Five people were killed in clashes between protesters and police; state television broadcast footage of bloodstained stairs inside the MPRP headquarters; the building was eventually set ablaze. Nearly 800 protesters, mainly young men, were arrested; many later claimed to have been brutally beaten by police. (International monitors ultimately pronounced the poll free and fair.)

Tumursukh Undarya, a political scientist and NGO activist, says the incident ultimately had the effect of dampening many Mongolians' enthusiasm for democracy and civil rights.

"Many parents are still held by fears that were cultivated during the socialist period, that you would get in trouble if you were outspoken," she says. "They tell their children to stay away from anything to do with human rights and democracy. So last year, when many young people were arrested, beaten up by police, and then very severely sentenced by the courts, that fear was deepened."

Democratic Party protesters outside the offices of the former communist Mongolian People's Revolutionary Party in Ulan Bator in July 2008
Such developments have undoubtedly tarnished Mongolia's reputation as post-Soviet Asia's democratic success story.
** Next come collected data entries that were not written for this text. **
Calculated properties

## CaHfBr6 (P-31m, #162)
PBE0 results
volume: 43.7 Å³/atom

## Pb2La4I3 (P-3m1, #164)
rev-vdW-DF2 results
volume: 37.9 Å³/atom

## K2AuP (Cmcm, #63)
r2SCAN results
volume: 28.0 Å³/atom
observed: volume = 27.90 Å³/atom (diffraction)

## Pr2CF2 (P-3m1)
rev-vdW-DF2 results
volume: 17.3 Å³/atom

## Sc2AlB2 (Cmmm)
r2SCAN results
volume: 13.5 Å³/atom

## KMgP (P4/nmm, #129)
r2SCAN results
volume: 24.8 Å³/atom

## Sb3SiSe6 (R3, #146)
r2SCAN results
volume: 32.5 Å³/atom

## Sc2Rh3Ge5 (Cmc21, #36)
r2SCAN results
volume: 16.4 Å³/atom

## Sr3Al2P4 (C2/c, #15)
r2SCAN results
volume: 24.9 Å³/atom

## Sc2Ni3B6 (Cmmm)
r2SCAN results
volume: 9.6 Å³/atom

## La5Pb3As (P63/mcm, #193)
r2SCAN results
volume: 33.4 Å³/atom

## Y2ZnO2 (I4/mmm, #139)
r2SCAN results
volume: 18.1 Å³/atom

## Ti4CrGe3 (I4/mcm, #140)
r2SCAN results
volume: 15.4 Å³/atom

## Na2CrF4 (P21/c, #14)
r2SCAN+U results
volume: 12.6 Å³/atom
observed: volume = 12.92 Å³/atom (diffraction)

## Li2HgSiO4 (I-42m, #121)
r2SCAN results
volume: 11.1 Å³/atom

## 8H hexagonal perovskite Ba2CrTaO6
r2SCAN+U results
volume: 13.5 Å³/atom

## AgCuHgGeTe4 (I-4, #82)
HSE06 results
volume: 30.5 Å³/atom

## scheelite-type KReO4
r2SCAN results
volume: 16.9 Å³/atom
observed: volume = 16.92 Å³/atom (diffraction)

## TlGa(SO4)2 (P321, #150)
r2SCAN+U results
volume: 14.5 Å³/atom

## CaMg4Sn2 (P42/mnm, #136)
r2SCAN results
volume: 25.3 Å³/atom

## Ba2Al2Br (P63/mmc, #194)
r2SCAN+rVV10 results
volume: 33.9 Å³/atom

## Li2HgGeO4 (I-42m, #121)
r2SCAN+rVV10 results
volume: 11.6 Å³/atom

## CaPaF6 (Fm-3m)
r2SCAN results
volume: 22.1 Å³/atom

## TaTe5 (Cmcm, #63)
optB86b-vdW results
volume: 30.7 Å³/atom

To build Mongolia up as a standard for political transition in Central Asia or elsewhere is "fallacious," says Rossabi, who has chronicled the country's evolution in "Modern Mongolia: From Khans to Commissars to Capitalists."

Democracy, he says, "hasn't really set in."

In this, Mongolia may be suffering from an aggravated case of the same post-transition doldrums that have afflicted many post-Soviet countries farther west. Considering the country's wild 20th-century ride from Soviet satellite to democracy poster child -- not to mention its far longer legacy of khans and communal nomadic culture -- one could argue it could hardly be otherwise.

Still, Mongolia doesn't appear to be looking back. Nearly 20 years later, polls indicate that 80 percent of the population says the transition was the right thing to do.

Slow But Steady

Oyun, for one, remains optimistic even as she acknowledges the challenges -- including the glacial half-decade it took the government to conclude a critical $4 billion mining deal that was finally sealed in October.

Mongolia, she says, has made important political strides since her brother first stepped onto Sukhbaatar Square with a plan to change Mongolia -- and still remains a positive example for other countries in the region.

"We look at Kazakhstan, where their GDP per capita is several times higher than ours. We know that Kazakhstan is not a vibrant, multiparty parliamentary democracy. And yet we've had to debate for the last five years just to get a single, huge mining agreement to be approved," she says. "And then somebody says, 'Well, look at Kazakhstan. [President Nursultan] Nazarbaev makes his decision one day and the project starts the next day. And we're spending five years debating.'"

Oyun pauses, then notes that Mongolia's mining deal, though long in coming, had the support of the majority of the public and civil society.

"We still hope and believe that, in the long run, the way we do things is good for Mongolia."